Now that that 45-day ban on fishing with mechanised boats as mandated by the Tamil Nadu Marine Fisheries Regulation Act, 1983 is on, the boat-makers are busy as ever. For it’s during the ban that owners can afford to give their boats a rest; while new boats are built, old ones are fixed.
A boat’s lifecycle lasts about 30 years. It all begins in the form of a sketch on its maker’s notebook. Mahalingam, a senior boat-maker at Nagoorar Thottam, surveys a boat that’s being built by his carpenters. He has recently got an order worth Rs. 15 lakhs for a fibre boat measuring 61 x 18 feet.
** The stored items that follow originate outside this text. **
Relaxed structures: NiCr2Te4

In NiCr2Te4, one Cr atom in 8 was replaced by Mg, Mn or Ge. All runs used one cell of 28 atoms, in which the atoms and the lattice relaxed.

NiCr2Te4 (I41/amd), spin-polarized, relaxed in PBEsol:
{"group": "I4_1/amd", "origin": 2, "cell": {"a": 7.679, "c": 10.882}, "sites": [["Cr", "8d", 0, 0, 0.5], ["Ni", "4a", 0, 0.25, 0.875], ["Te", "16h", 0, 0.0078, 0.2544]]}

Mg substituting for Cr in NiCr2Te4 (I41/amd), 1 in 8, spin-polarized, relaxed in PBEsol:
{"group": "P2/m", "cell": {"a": 7.752, "b": 7.723, "c": 10.899, "beta": 90.28}, "sites": [["Cr", "1a", 0, 0, 0], ["Cr", "1f", 0, 0.5, 0.5], ["Cr", "1h", 0.5, 0.5, 0.5], ["Cr", "4o", 0.2459, 0.2534, 0.2541], ["Mg", "1d", 0.5, 0, 0], ["Ni", "2m", 0.251, 0, 0.6257], ["Ni", "2n", 0.2523, 0.5, 0.8748], ["Te", "2m", 0.0085, 0, 0.2475], ["Te", "2m", 0.4786, 0, 0.2636], ["Te", "2n", 0.0037, 0.5, 0.2566], ["Te", "2n", 0.4894, 0.5, 0.2554], ["Te", "4o", 0.2336, 0.2526, 0.0107], ["Te", "4o", 0.249, 0.2613, 0.4998]]}

Mg substituting for Cr in NiCr2Te4 (I41/amd), 1 in 8, spin-polarized, relaxed in r2SCAN (doubtful):
{"group": "P2/m", "cell": {"a": 7.954, "b": 7.903, "c": 11.13, "beta": 90.32}, "sites": [["Cr", "1a", 0, 0, 0], ["Cr", "1f", 0, 0.5, 0.5], ["Cr", "1h", 0.5, 0.5, 0.5], ["Cr", "4o", 0.246, 0.2513, 0.2531], ["Mg", "1d", 0.5, 0, 0], ["Ni", "2m", 0.252, 0, 0.6258], ["Ni", "2n", 0.2505, 0.5, 0.8746], ["Te", "2m", 0.0102, 0, 0.2474], ["Te", "2m", 0.4808, 0, 0.2605], ["Te", "2n", 0.0081, 0.5, 0.2559], ["Te", "2n", 0.4874, 0.5, 0.2554], ["Te", "4o", 0.2376, 0.2486, 0.0086], ["Te", "4o", 0.2489, 0.2622, 0.4986]]}

Mn substituting for Cr in NiCr2Te4 (I41/amd), 1 in 8, spin-polarized, relaxed in PBEsol:
{"group": "P2/m", "cell": {"a": 7.682, "b": 7.662, "c": 10.877, "beta": 90.07}, "sites": [["Cr", "1a", 0, 0, 0], ["Cr", "1f", 0, 0.5, 0.5], ["Cr", "1h", 0.5, 0.5, 0.5], ["Cr", "4o", 0.2497, 0.2509, 0.2503], ["Mn", "1d", 0.5, 0, 0], ["Ni", "2m", 0.2507, 0, 0.6265], ["Ni", "2n", 0.2516, 0.5, 0.8756], ["Te", "2m", 0.008, 0, 0.2455], ["Te", "2m", 0.4918, 0, 0.2448], ["Te", "2n", 0.0068, 0.5, 0.2538], ["Te", "2n", 0.4922, 0.5, 0.2548], ["Te", "4o", 0.2502, 0.2571, 0.4958], ["Te", "4o", 0.2503, 0.242, 0.0047]]}

Mn substituting for Cr in NiCr2Te4 (I41/amd), 1 in 8, spin-polarized, relaxed in r2SCAN (doubtful):
{"group": "P2/m", "cell": {"a": 7.853, "b": 7.832, "c": 11.136, "beta": 90.19}, "sites": [["Cr", "1a", 0, 0, 0], ["Cr", "1f", 0, 0.5, 0.5], ["Cr", "1h", 0.5, 0.5, 0.5], ["Cr", "4o", 0.2488, 0.2507, 0.2507], ["Mn", "1d", 0.5, 0, 0], ["Ni", "2m", 0.2508, 0, 0.6262], ["Ni", "2n", 0.252, 0.5, 0.8755], ["Te", "2m", 0.0079, 0, 0.2454], ["Te", "2m", 0.4906, 0, 0.2473], ["Te", "2n", 0.0066, 0.5, 0.2547], ["Te", "2n", 0.4916, 0.5, 0.2557], ["Te", "4o", 0.2475, 0.2441, 0.0056], ["Te", "4o", 0.2501, 0.2574, 0.4955]]}

Ge substituting for Cr in NiCr2Te4 (I41/amd), 1 in 8, spin-polarized, relaxed in PBEsol:
{"group": "P2/m", "cell": {"a": 7.777, "b": 7.657, "c": 10.875, "beta": 90.85}, "sites": [["Cr", "1a", 0, 0, 0], ["Cr", "1f", 0, 0.5, 0.5], ["Cr", "1h", 0.5, 0.5, 0.5], ["Cr", "4o", 0.243, 0.2556, 0.2549], ["Ge", "1d", 0.5, 0, 0], ["Ni", "2m", 0.2539, 0, 0.6297], ["Ni", "2n", 0.259, 0.5, 0.8759], ["Te", "2m", 0.006, 0, 0.2476], ["Te", "2m", 0.4748, 0, 0.2597], ["Te", "2n", 0.0018, 0.5, 0.7443], ["Te", "2n", 0.4877, 0.5, 0.2554], ["Te", "4o", 0.2356, 0.2489, 0.0104], ["Te", "4o", 0.2492, 0.2601, 0.5005]]}

Ge substituting for Cr in NiCr2Te4 (I41/amd), 1 in 8, spin-polarized, relaxed in r2SCAN (doubtful):
{"group": "P2/m", "cell": {"a": 7.913, "b": 7.846, "c": 11.116, "beta": 90.53}, "sites": [["Cr", "1a", 0, 0, 0], ["Cr", "1f", 0, 0.5, 0.5], ["Cr", "1h", 0.5, 0.5, 0.5], ["Cr", "4o", 0.245, 0.2523, 0.2531], ["Ge", "1d", 0.5, 0, 0], ["Ni", "2m", 0.2528, 0, 0.6276], ["Ni", "2n", 0.2563, 0.5, 0.8755], ["Te", "2m", 0.0069, 0, 0.2476], ["Te", "2m", 0.4822, 0, 0.2553], ["Te", "2n", 0.0031, 0.5, 0.2552], ["Te", "2n", 0.4881, 0.5, 0.2559], ["Te", "4o", 0.2401, 0.2469, 0.0076], ["Te", "4o", 0.2494, 0.2595, 0.4983]]}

“A boat is made of vella marundhu , neela marundhu , a resin, and chalk power,” he says, as his carpenters scrape, file, and hammer away on a late afternoon. “It takes three months and the right men to build one. We create a template that we call aasu out of wood after sketching it on paper,” he explains. “Once the frame is created, plywood sheets are used to develop it further. But in the end, all the wood is replaced by a thick coating of fibre-reinforced plastic (FRP),” he says.
M.D. Dayalan, the President of Indian Fishermen’s Association, says that several layers of FRP are infused to form a solid structure. “The number of layers can range from 10 to 15 depending on the boat’s price,” he says. In the past, boats were built using aluminium sheets held together by nails. “But FRP took over since aluminium was easily prone to damage,” he adds.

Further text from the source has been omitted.